Assertion when restarting after a crash with pruning #9001

issue tdaede openend this issue on October 24, 2016
  1. tdaede commented at 0:17 am on October 24, 2016: none
    1. Run bitcoind on testnet with prune=1000
    2. Kill or crash bitcoind while it is syncing (such as running out of memory on a VPS)
    3. Start bitcoind again

    Expected behaviour

    Bitcoind starts again, potentially resyncing from scratch.

    Actual behaviour

    0bitcoind: chain.cpp:96: CBlockIndex* CBlockIndex::GetAncestor(int): Assertion `pindexWalk->pprev' failed.
    

    What version of bitcoin-core are you using?

    0.13.1rc2 binaries

  2. fanquake commented at 1:05 am on October 24, 2016: member
    What operating system are you using? How much memory/disk space is available?
  3. unsystemizer commented at 5:30 am on October 24, 2016: contributor

    Such as running out of memory on a VPS

    If that’s the case your filesystem may be corrupt, and of course data on it as well. You should check it with fsck and make sure it’s sound before bitcoind is suspected.

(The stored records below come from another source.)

First-principles data

crystal & space group & system & theory & remark & CBM depth below vacuum [eV] \\
\hline
Sb$_{4}$SSe$_{2}$Te$_{3}$ & - & nanosheet & DFT (PBE) & doubtful & 4.58 \\
AgCuAl$_{2}$O$_{4}$(11$\bar{2}$0) slab & No. 187 & 7.3 Å thick film & PBE+D4 & - & 3.62 \\
beta-NaFeO2-type MgSiN$_{2}$(100) slab & - & 13.2 Å thick film & DFT (PBEsol) & - & 2.58 \\
Hf2Se3S & Cm & sheet, 3 layers & r2SCAN+rVV10 & doubtful & 5.11 \\
ZnSnS$_{2}$ & No. 160 & nanosheet, 2-layer-thick film & DFT-LDA & doubtful & 4.54 \\
ordered Sn$_{0.25}$Ge$_{0.75}$(11$\bar{2}$0) slab & No. 156 & 4.2-Å-thick slab passivated with hydrogen & DFT (PBE) & - & 2.94 \\
BaAu$_{2}$PbO$_{4}$(010) slab & No. 12 & 7.6 Å thick film & revPBE & - & 4.16 \\
InAs & - & (110)-oriented film, ≈9 Å thick, As → N substitution at the outermost As sites & DFT (PBEsol) & - & 4.69 \\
DFT results

| Compound | Case | Method | Remark | ΔE of ligand uptake [eV] |
|---|---|---|---|---|
| fluorinated bixbyite In2O3(111), with 3.4 F per nm² | reaction In* + F* + Al(CH3)3(g) → In(CH3)* + AlF(CH3)2(g) at a top In atom (originally bonded to 3 O and 3 F), 1.78 nm² cell | ωB97M-V//r²SCAN+rVV10 | not checked against measurements; a state may be metastable | -0.13 |
| fluorinated α-Al2O3(0001), with 10.2 F per nm² | reaction Al* + F* + SiH4(g) → AlH* + SiH3F(g) at a top Al atom (originally bonded to 3 F and 3 O), in a rebuilt form of the surface, 1.37 nm² cell | HSE06-D3(BJ)//r²SCAN+rVV10 | not checked against measurements; a state may be metastable; the starting site has a lower form; the surface has many rebuilt forms, and lower ones may exist | 0.64 |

r2SCAN run on Nb₄TiC₃ (P6₃/mmc), pressurized to 8 GPa finished: a-axis length = 3.098 angstrom, c-axis lattice parameter = 24.73 angstrom, crystallographic density Dx = 7.358 g/cc, avg. NN distance rNN = 2.279 angstrom, smallest first-neighbour distance of niobium = 2.154 angstrom, distance from niobium to the furthest atom in its first coordination sphere = 2.222 angstrom
r2SCAN0 run on PbS (lead sulphide) (P6₃mc), biaxial ε∥ = -2%, (0001) plane finished: calculated band gap = 1.87 eV [measured: unstrained PbS (NaCl type, Fm-3m): band gap 0.42 eV]
LDA run on SnGe₈C₇ (P3m1) finished: calculated band gap = 0.00 eV
HSE06 run on Al₂Ga₂PAs₃ (F4̄3m) finished: calculated Eg^dir = 2.002 eV
HSE06 run on LuV2 (P6/mmm) finished: V/N = 17.7 Å³ per atom
PBEsol+D3(BJ) run on CdZn₄S₂Se₃ (I4̄m2) finished: lowest zone-centre optic mode frequency (negative when imaginary) = 38.72 cm^-1
SCAN run on PdTaF₆ (Fm3̄m), pressurized to 2 GPa (remark: doubtful: the average over energy may be far from the value at the Fermi level itself, and can even change the other way) finished: electronic density of states near the Fermi level (within about 0.2 eV) = 1.012 states/eV per atom
PET-OMat-S+D3(BJ) (machine-learned potential) run on Mg₂CdZnTe₄ (C2) finished: bulk modulus = 40 GPa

Simulation summary

NbRu (space group P-6m2), lattice fixed to that of MoRu by r²SCAN => electronic DOS in a window of about ±0.2 eV centered on the Fermi energy 1.031 states/eV per atom, average Fermi velocity 4.727 10⁵ m/s
InGaN₂ (space group P3m1) by PET-MAD-S 1.6 (machine-learned potential) => atomic volume 13 Å^3/atom
W₂Mo₂S₃Se₅ (space group P3m1), (0001) in-plane biaxial strain of -1% by PBE+D3(BJ) => lattice strain perpendicular to the (0001) planes 0.373 %
Nb6ZnSn (space group Pm-3) by GGA-PBEsol (remark: doubtful: it includes the strain energy of another functional's geometry) => E_form -0.1 eV/atom
Mn5Co3 (space group Im-3m) by MACE-MPA-0 (machine-learned potential) => atomic volume 12 Å^3/atom
cubic AgNbO₃, lattice fixed to that of NaNbO₃ by vdW-DF-C09 => theoretical band gap Eg 1.3 eV; vs expt.: unstrained AgNbO3 (phase not stated): band gap 2.9 eV
MgCuO₂ (space group P3m1) by GGA-PBEsol => atomic volume 12 Å^3/atom
Au₂SnBi (space group P-6m2) by GGA-PBE (remark: doubtful: it includes the strain energy of another functional's geometry) => E_form -0.1 eV/atom
ScIn₂BN₄ (space group C2/m) by revTPSS (remark: doubtful: the gap is so narrow that the bands may be inverted) => electron effective mass 0.11 mₑ
CsLiSnN2 (space group P-4m2), -0.5% biaxial strain in the (001) plane by PBE0@PBE => theoretical band gap Eg 2.3 eV
AlGaPAs (space group Pmc2₁), under an applied pressure of 0.5 GPa by GGA-PBEsol => atomic volume 21 Å^3/atom
Au2Cu2InSb (space group I4mm) by LDA (remark: doubtful: it includes the strain energy of another functional's geometry) => E_form -0.1 eV/atom
SrGdAl₃O₇ melilite (space group Cmm2) by PBE+U => atomic volume 13 Å^3/atom
HfZrTi₂Se₈ (space group C222) by r²SCAN => lattice parameter along the a axis 7.372 Å, b lattice parameter 11.02 Å, cell length c 7.374 Å, ρ 5.528 g cm⁻³, mean nearest-neighbour (NN) spacing 2.570 Å, shortest bond length from Ti to its first coordination sphere 2.528 Å
TbAs (space group Fm-3m), +1% uniaxial strain along [110] by GGA-PBEsol => ρ 8.091 g cm⁻³, mean nearest-neighbour (NN) spacing 2.879 Å, shortest bond length from As to its first coordination sphere 2.879 Å, first-shell As bond distance (max.) 2.887 Å, mean transverse strain ε_trans -0.257 %
K₄MoPtF₁₂ (space group R-3m) by PBE+U => maximum local spin moment 1.099 μ_B
BaSrTi₂O₆ (space group Fm-3m), uniaxially strained by -1.5% along [111] by BLYP => electron effective mass 0.57 mₑ
HfVCSi (space group R3m), under an applied pressure of 5 GPa by CHGNet 0.3.0 (machine-learned potential) => atomic volume 13 Å^3/atom
TiN, (001) in-plane biaxial strain of +0.75% by optB88-vdW => minimum optical phonon frequency ω_min at the Γ point (imaginary modes negative) 483.8 cm-1
InI, sheet by HSE06@PBE => theoretical band gap Eg 2.5 eV
HfTiTaN₃ (space group P-3m1), (0001) in-plane biaxial strain of +1.5% by LDA => lattice parameter along the a axis 3.110 Å, cell length c 14.80 Å, ρ 12.03 g cm⁻³, mean nearest-neighbour (NN) spacing 2.165 Å, shortest bond length from Ta to its first coordination sphere 2.168 Å, first-shell Ta bond distance (max.) 2.191 Å
WC-type MoN (space group P-6m2) by PET-MAD-S 1.6 (machine-learned potential) (remark: doubtful: it includes the strain energy of another functional's geometry) => E_form -0.4 eV/atom; vs expt.: MoN (phase not stated): formation enthalpy -17 kcal/mol
NiCu₉ (space group P-6m2), uniaxially strained by -1% along [11-20] by MACE-MPA-0 (machine-learned potential) => atomic volume 12 Å^3/atom
TaNbN₂ (space group Pm), [100] axis strained by +2%, remaining dimensions unchanged by rev-vdW-DF2 => electronic DOS in a window of about ±0.4 eV centered on the Fermi energy 0.139 states/eV per atom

First-principles data

compound & symmetry & theory & remark & result \\
\hline
FeSeS & P2$_{1}$3, No. 198 & DFT (r2SCAN) & without LO-TO splitting & highest phonon wavenumber at q = 0 (without LO–TO splitting) 388 cm^-1 \\
scheelite LuVO$_{4}$ & - & r²SCAN+rVV10 & - & ΔH$_{f}$ -3.29 eV/atom \\
Ba$_{2}$ZrPoO$_{6}$ & R$\bar{3}$, No. 148 & DFT (r2SCAN) & - & conduction-band density of states effective mass 1.34 m₀; minimum directional electron effective mass 0.49 m₀; heaviest principal electron mass 0.59 m₀; vertical energy gap from the conduction band edge to the next band up 0.37 eV; m*$_{DOS}$,h 0.71 m₀; hole effective mass in the lightest direction 0.45 m₀ \\
Ba2Ag2Pb & Immm & DFT (r2SCAN) & - & density ρ 7.24 g/cc; decomposition energy (negative if stable) 34 meV per atom; cohesive energy E$_{c}$ 2.98 eV/atom; density of states at the Fermi level 0.20 per eV per atom \\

According to r2SCAN+rVV10//rev-vdW-DF2, the reaction Ta((CH3)3CN)(N(CH3)2)3* + H* → Ta((CH3)3CN)(N(CH3)2)2* + HN(CH3)2* on Al-terminated Al3Ta(110) (remark: the same calculation in rev-vdW-DF2 missed its lab check) has a reaction barrier referenced to the separately adsorbed reactants of 1.23 eV.

At the B2GP-PLYP-D3(BJ)//ωB97X-D3(BJ) level, the gas-phase dissociative ionization e⁻ + ReO2Me → Re(O)Me⁺ + O + 2 e⁻ (remark: not checked against measurements; a ground state's spin is unsure) shows a thermochemical reaction threshold ΔE(0 K) of 15.54 eV.

At the binary-encounter-Bethe (BEB) theory on Hartree-Fock orbitals with an ωB97M-V threshold level, gaseous SiH2(OSiMe3) (name: dihydrido(trimethylsiloxo)silicon) (remark: not checked against measurements) shows a σ_ion (total, electron impact, 50 eV) of 15.7 Å², a σ_ion (total, electron impact, 70 eV) of 16.6 Å², a σ_ion (total, electron impact, 100 eV) of 16.0 Å², a σ_ion (total, electron impact, 200 eV) of 12.6 Å², a σ_ion (total, electron impact, 500 eV) of 7.30 Å² and a σ_ion (total, electron impact, 1000 eV) of 4.40 Å².

According to rev-vdW-DF2, MoNF3* decomposition to MoNF2* + F* over Mo/N-terminated β-Mo2N(001) (remark: this method puts whole depositions too far uphill) has a ΔE of reaction with adsorbates at infinite separation of 0.50 eV.

According to DLPNO-CCSD(T)/CBS//B3LYP-D4 plus ωB97M-V/SMD solvation, the aqueous reaction CH3C(O)OOH + Si(OH)3(SiH2OH) → CH3COOH + Si(OH)3(OSiH2OH) (undissociated molecules at 1 mol/L in pure water, no explicit solvent) (remark: checked against only a few measurements) has a ΔG of reaction (25 °C) of -594.0 kJ mol⁻¹.

According to PBEsol ΔSCF on r2SCAN geometries, an O atom (bonded to 3 Hf at 2.04 to 2.21 Å; 3.1 Å from the defect's centre; 4.3 Å into the monoclinic HfO2(001) from the electrode's outer plane) at Al on Hf's site (2.8 Å into the monoclinic HfO2(001) from the electrode's outer plane) in a stack of m-HfO2(001) between two Ti3AlC(001) contacts (remark: atoms' shifts narrowly missed their lab check; one small model of the interface; the stack's own moments are left out; the shift's zero is unsure by a few tenths of an eV) has a BE(O 1s) − mean BE(O 1s in defect-free monoclinic HfO2(001), 3–5.5 Å from the metal) of -0.41 eV, an initial-state O 1s binding-energy shift with respect to the mean peak position 3–5.5 Å from the metal in monoclinic HfO2(001) without the defect of -0.43 eV and a final-state part of the O 1s CLS vs. the mean line in pristine m-HfO2(001) at 3–5.5 Å from the metal of 0.02 eV.

According to r2SCAN, the Cu-S pair (Cu on Al's site and S off-centre on a vacant Al site) in Al (Fm-3m) (108-site supercell) (remark: this method missed its lab check on indium's pairs in Cu and Ag; may include binding to the vacancy beside S; may not be converged with the k-mesh) has a maximum binding energy among the configurations examined (attraction positive) of 0.121 eV.

At the r2SCAN+rVV10 level, the reaction O-[C3H9Si]* + Mo(NMe2)4 → O-Mo(NMe2)3* + [C3H9Si]NMe2 (Mo(NMe2)4 = tetrakis(dimethylamido)molybdenum) at a full inhibitor layer of (dimethylamino)trimethylsilane (bound by SiMe3(NMe2) + H* → SiC3H9* + C2H7N; 2.7 per nm²) on amorphous Al2O3 with 7.2 OH/nm² (surface cell area 1.11 nm²) (remark: not checked against measurements; one patch of a glass that a learned potential made; the slab has a lower form) shows an energy of the transition state with respect to the separated reactants of 1.53 eV, an activation barrier from the adsorbed state of 2.19 eV, a reaction energy to the adsorbed products, relative to the separated reactants of 1.31 eV and a ΔE, separated reactants → separated products of 0.38 eV.

According to r2SCAN, an O atom (neighbours In at 2.11 Å (which has 5 O), In at 2.24 Å (6 O), In at 2.25 Å (5 O), In at 2.26 Å (5 O); 3.46 Å from the defect) at interstitial H (charge -1; as H on metal; nearest metals In at 1.9 Å, In at 2.0 Å, In at 2.2 Å, Zn at 2.9 Å and In at 3.5 Å) in amorphous indium gallium zinc oxide with an atomic ratio of In:Ga:Zn = 5:1:6 (remark: such values missed their lab check; a learned potential made the glass; usually not the lowest form at this charge; includes a lasting rearrangement of the glass) has a nuclear quadrupole coupling constant C_Q of ¹⁷O of -2.16 MHz and an electric field gradient asymmetry parameter of 0.83.

At the rev-vdW-DF2 level, the reaction AlBr* + H* → Al* + HBr* on Al-terminated γ-TiAl(110) (remark: this method puts whole depositions too far uphill) shows a ΔE of reaction with adsorbates at infinite separation of 2.50 eV.

According to r2SCAN+rVV10, an unsupported (001) nanosheet comprising 8 cationic layers of orthorhombic Pca21-ZrO2 (bulk polarization along c, both surfaces with 2 H2O adsorbed apiece per 27 Å² cell, surface polarity assigned as cleaved) (remark: not checked against measurements; the film left that phase as it relaxed, and what it became depends on the search) has an excess normal force per unit width per face along the 5.06 Å cell edge (positive in tension) of -9.43 N/m, a half the slab's total excess 2D stress perpendicular to the 5.06 Å lattice vector (tensile positive) of -9.05 N/m and a magnitude of the excess stress σxy per face (x along the 5.06 Å cell edge) of 0.03 N/m.

At the r2SCAN level, a Zn atom (bonded to 4 O; 2.72 Å from the defect) at interstitial H (charge -1; as a hydroxyl; nearest metals Zn at 2.4 Å, Zn at 2.4 Å, Zn at 2.6 Å, Zn at 2.6 Å and Zn at 2.7 Å) in a-Ga-Zn-O (cation ratio Ga:Zn = 1:5) (remark: not checked against measurements; a learned potential made the glass; metals trap two of the electrons, and in HSE06 such forms are almost never as stable as charge +1; includes a lasting rearrangement of the glass; without the cell's charged background, about 0.2 eV higher per unit of positive charge; with the core hole its sign may differ) shows a Zn 1s binding energy shift without final-state effects, relative to the Zn average in the defect-free film of 0.40 eV and a Zn 1s binding energy shift in the initial-state approximation, relative to the same atom without the defect of 0.28 eV.

At the rev-vdW-DF2//r2SCAN+rVV10 level, the reaction AsH3(g) → AsH2* + H* (dissociative adsorption) at the two atoms of one dimer (bare As and bare As) on adsorbate-free InAs(001)-β2(2×4) (at a top dimer, A_cell = 2.96 nm²) (remark: r2SCAN+rVV10 missed its lab check on barriers; the saddle may be that of another motion) shows an activation barrier relative to an intermediate of 1.23 eV, an ETS − E(separated reactants) of 0.69 eV and an Eb,rev from an intermediate state of 1.32 eV.

According to r2SCAN on r2SCAN+rVV10 geometries, an N atom (bonded to 2 C and Zr, and to Mg of the surface; one of 3 alike) of intact adsorbed ZrCp(NMe2)3 on bare MgO(100) (coverage 0.71 per nm²) (remark: a bond of the surface opens) has a ground-state q_Bader(N) of -1.32 e, a N Bader charge (core-hole state, incl. hole charge) of -1.23 e, a change in adsorbate Bader electron population from the ground state to the core-hole state (overestimates electron transfer) of 0.13 and a range of initial-state N 1s core-level shifts among like atoms (max − min) of 0.24 eV.

According to PBEsol ΔSCF on r2SCAN+rVV10 geometries, a surface O atom (bonded to 3 Hf, and to Hf of the adsorbate; 1.5 Å below the adsorbate-free surface's top heavy atom) beside the adsorbed product of the step O-H* + O-Hf(C5H5)(NMe2)2* → (O)2Hf(C5H5)(NMe2)* + HNMe2 (earlier: HfCp(NMe2)3 binds at O-H and loses NMe2 as HNMe2) on hydroxylated monoclinic HfO2(-111), with 2.3 terminal OH and 2.3 bridging OH per nm² (coverage 0.76 per nm²) (remark: its lab check passed, but had no case like this; the product may have lower forms) has an O 1s core-electron binding energy (CEBE) from the adsorbate-free substrate's vacuum level on a scale anchored to one measured line of 534.85 eV and a ΔBE(O 1s) vs. the substrate peak of -0.50 eV.

According to r2SCAN+rVV10//rev-vdW-DF2, the reaction NH3* → NH2* + H* on Rh(111) precovered with 1.3 acac per nm² (1.57 nm² cell, acac: acetylacetonate) (remark: the same calculation in rev-vdW-DF2 missed its lab check on clean surfaces' barriers; the slab's lower magnetic state isn't used) has an energy barrier for the surface reaction from the adsorbed initial state of 1.47 eV and an Ea,rev (from separately adsorbed products) of 1.27 eV.

According to r2SCAN with semicore states, an In atom (bonded to 5 O at 2.09 to 2.22 Å) in amorphous indium gallium zinc oxide with an atomic ratio of In:Ga:Zn = 10:1:1 (defect-free quenched configuration #1) (remark: such values missed their lab check, which had only other elements; a learned potential made the glass; the sign means little, as η is near 1) has a C_Q(¹¹⁵In) of 277 MHz.

According to r2SCAN, Ta at the Σ5 (210)[001] symmetric tilt grain boundary in bcc Mo (one solute atom per 0.89 nm²) (remark: only its sign was checked against measurements) has a free-surface minus interface segregation energy per solute atom (Rice-Wang, negative = embrittling), with the most stable site on either fracture surface of 0.11 eV and a segregation-induced change in ideal work of fracture per unit area, solute at its most stable site on either fracture surface of 0.02 J/m2.

At the transition-state theory on optB88-vdW//r2SCAN+rVV10 level, the reaction [C5HF6O2]* + Ru(tmm)(CO)3 → [C5HF6O2]Ru(tmm)(CO)2* + CO (Ru(tmm)(CO)3 = tricarbonyl(trimethylenemethane)ruthenium) at a full inhibitor layer of hexafluoroacetylacetone (enol) (bound by Hhfac + NH2* → C5HO2F6* + NH3; 1.7 per nm²), less one molecule per cell, on amorphous Si3N4 with surface densities of 4.3 NH2 and 4.3 NH per nm² (1.16 nm² supercell, gas pressure 10 Pa) (remark: not checked against measurements; its edge-sharing tetrahedra may be unusually reactive; one patch of a glass that a learned potential made; the slab has a lower form; with estimated vibrations) shows a common logarithm of the forward reaction rate coefficient (per second, from the adsorbed state) at 250 °C of -4.9.

According to PBE0-D3(BJ), gaseous Ga(EtCp) has a shortest Ga-C bond length (center to ligand) of 2.406 Å, a longest Ga–C distance from central atom to ligand of 2.426 Å, a central Ga atomic charge from intrinsic atomic orbitals of 0.26 e and a q(Ga) of the central atom from Bader analysis of 0.49 e.

At the r2SCAN on r2SCAN+rVV10 geometries level, the reaction Si-C + H2 → Si-H + H-C of one molecule with one Si-C bond in non-crystalline SiBCN with 8 atom % H (represented by Si28B24N54C8H10) (for one representative 1.96 Å Si–C bond, attacked Si coordinated by 3 N and 1 C, leaving C by 1 B and 3 Si, at 80°, 108° and 134° to the breaking bond) (remark: not checked against measurements; the glass is a bond-switching model; this glass's gap and easiest reactions may be those of defects) shows an initial-state energy (molecule next to the bond) referenced to the free gas and the bare glass of 2.67 eV.

At the optB88-vdW//rev-vdW-DF2 level, the reaction BH2OC(CH3)(CHC(CH3)(O))* → acac* + BH2* on Ru(10-11) (acac: acetylacetonate) (remark: the same calculation in rev-vdW-DF2 missed its lab check) shows an energy barrier for the surface reaction from the adsorbed initial state of 0.81 eV and an ETS − E(gas-phase reactant) of -1.94 eV.

According to PBE0-D3(BJ)//ωB97X-D3(BJ), the ligand redistribution IrF6(g) + SiH2Cl2(g) → IrHF5(g) + SiHCl2F(g) (remark: not checked against measurements; strong spin-orbit coupling is left out) has a reaction enthalpy ΔHr (298 K) of -149.7 kJ mol⁻¹.

According to r2SCAN+rVV10, a free-standing (011) film of 8 cation layers cut from polar orthorhombic (Pca21) Hf0.5Zr0.5O2 (polar axis c, Hf and Zr in alternate planes, with 1 HF taken up on each face per 37 Å² cell) (remark: not checked against measurements; it may have no barrier to the lower form; only metastable) has an average Bader charge per cation in cation layer 1 from the P+ surface of 2.64 e, an average Bader charge per cation in cation layer 2 from the P+ surface of 2.67 e, an average Bader charge per cation in cation layer 3 from the P+ surface of 2.66 e, an average Bader charge per cation in cation layer 4 from the P+ surface of 2.67 e, an average Bader charge per cation in cation layer 5 from the P+ surface of 2.67 e and an average Bader charge per cation in cation layer 6 from the P+ surface of 2.67 e.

matlockite-type barium fluoride bromide [#129]
functional: r2SCAN
static εr: 9

trigonal Na2Nb2TeS3 [#156]
functional: r2SCAN
enthalpy of formation: -1.2 eV/atom

tetragonal CuBe2BS4 [#121], temperature: 300
functional: Boltzmann equation in PET-MAD, on a structure that the potential relaxed and DFT didn't
coherence fraction κC/κL at 300 K (MLIP, BTE): 3 %
4ph share of the total scattering rate of heat-carrying phonons at 300 K (phonon BTE with an ML potential): 6 %
Λ50 at 300 K (phonon BTE, MLIP): 175.5 nm

orthorhombic TbCrC2 [#62]
functional: r2SCAN
mass density: 8.05 g/cm³
formation energy ΔEcp relative to the most competing phases: 150 meV atom⁻¹
total DOS at the Fermi energy: 0.32 per eV per atom

orthorhombic Cs2HfP2 [#72]
functional: G₀W₀@r2SCAN
smallest vertical quasi-particle gap at the G₀W₀ level with an r²SCAN reference: 1.92 eV
G₀W₀/r²SCAN gap difference Eg(direct) − Eg(fundamental): 0.10 eV

orthorhombic ThOs2SiC [#63]
functional: r2SCAN, for the best-conducting or the mean polarisation
ħω_p of the lowest plasmon (most conductive polarisation or polarisation average): 17.64 eV

orthorhombic Na4CuAuSb2 [#58]
functional: HSE06
theoretical smallest direct gap: 0.91 eV

K2Li3TlO4 [P-1]
functional: r2SCAN
volume per atom: 14 Å³/atom

Rb2NaSc(BO3)2 [P-3m1]
functional: HSE06
enthalpy of formation: -2.5 eV/atom

In3Sn4P3S4 [P1]
functional: r2SCAN
ion-clamped dielectric constant: 11.83

monoclinic GaMoO4 [#12]
functional: r2SCAN+D4
static εr: 42

orthorhombic NiBeSi [#62]
functional: r2SCAN
enthalpy of formation: -0.3 eV/atom

hexagonal barium titanium trisulfide [#194]
functional: r2SCAN
enthalpy of formation: -1.9 eV/atom

cubic Ca3Hf2Ta2O12 [#201]
functional: r2SCAN
mass density: 6.89 g/cm³
cohesive energy per atom: 7.09 eV/atom

LuIr2Si2 [P4/nmm]
functional: linear response in r2SCAN
electron-phonon coupling constant λ: 0.69

hexagonal UMn3B2 [#191]
functional: r2SCAN
highest magnetic moment on any atom: 2.26 μB
magnetization: 0.62 T
absolute spin polarisation at the Fermi level: 49 %

tetragonal CsHgSb [#129]
functional: HSE06 with spin-orbit coupling
E_inv (HSE06, negative for inverted bands): 0.29 eV
HSE06+SOC band gap: 0.00 eV
HSE06 topological band gap: 0.00 eV

K2BeSnSb2 [Pm]
functional: r2SCAN
enthalpy of formation: -0.3 eV/atom

Ba3Au2F4 [Cmmm]
functional: r2SCAN+rVV10
volume per atom: 23 Å³/atom

orthorhombic stannous oxide [#45]
functional: r2SCAN, averaged at 300 K
avg. mh*: 0.91 m₀

orthorhombic Li4HgP2 [#31]
functional: r2SCAN
theoretical energy gap: 0.9 eV

cubic Cs2KBiF6 [#225]
functional: HSE06
theoretical smallest direct gap: 6.44 eV
mass density: 4.59 g/cm³
formation energy ΔEcp relative to the most competing phases: 6 meV atom⁻¹

Ba2TiSnO6 [Amm2]
functional: G₀W₀@r2SCAN
theoretical target G0W0 bandgap for the scissors-shifted spectrum: 4.14 eV
bandgap calculated with G0W0: 4.14 eV

Hg2WO4 [C2/c]
functional: r2SCAN+rVV10
mass density: 9.62 g/cm³
formation energy ΔEcp relative to the most competing phases: 10 meV atom⁻¹
cohesive energy per atom: 4.55 eV/atom

TlPbSeBr [P4/mmm]
functional: optB86b-vdW
mass density: 7.43 g/cm³
formation energy ΔEcp relative to the most competing phases: 115 meV atom⁻¹

orthorhombic Ca2MnAs2 [#36]
functional: r2SCAN
volume per atom: 24 Å³/atom

cubic K2AgAsCl6 [#225]
functional: r2SCAN+rVV10
net spin moment: 0.0 μB/atom

orthorhombic CaZnSi2 [#63]
functional: r2SCAN+rVV10
mass density: 3.60 g/cm³
cohesive energy per atom: 3.75 eV/atom
total DOS at the Fermi energy: 0.229 per eV per atom

tetragonal Bi3O2S3 [#139]
functional: r2SCAN+rVV10
net spin moment: 0.0 μB/atom

Janus SnSeS [#156]
functional: r2SCAN
minimum direct band gap in r2SCAN (starting point of the model): 1.76 eV

NaNbMoB6 [R3m]
functional: r2SCAN
mass density: 5.64 g/cm³
cohesive energy per atom: 5.99 eV/atom
total DOS at the Fermi energy: 0.08 per eV per atom

MoReO6 [Fm-3m]
functional: r2SCAN
red-green coordinate a* minus yellow-blue coordinate b*: 22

  4. jonasschnelli added the label Data corruption on Oct 24, 2016
  5. jonasschnelli commented at 6:11 am on October 24, 2016: contributor

    A sudden shutdown (crash/kill) of bitcoind may lead to database corruption (which results in a re-sync from the scratch). I observed these types of corruptions often on VPS. Features like #8037 could be a relief in such cases…

    IMO applications with heavy database-interaction like bitcoind (UTXO set interaction) tend to loose integrity in force shutdown (crash/kill) situations.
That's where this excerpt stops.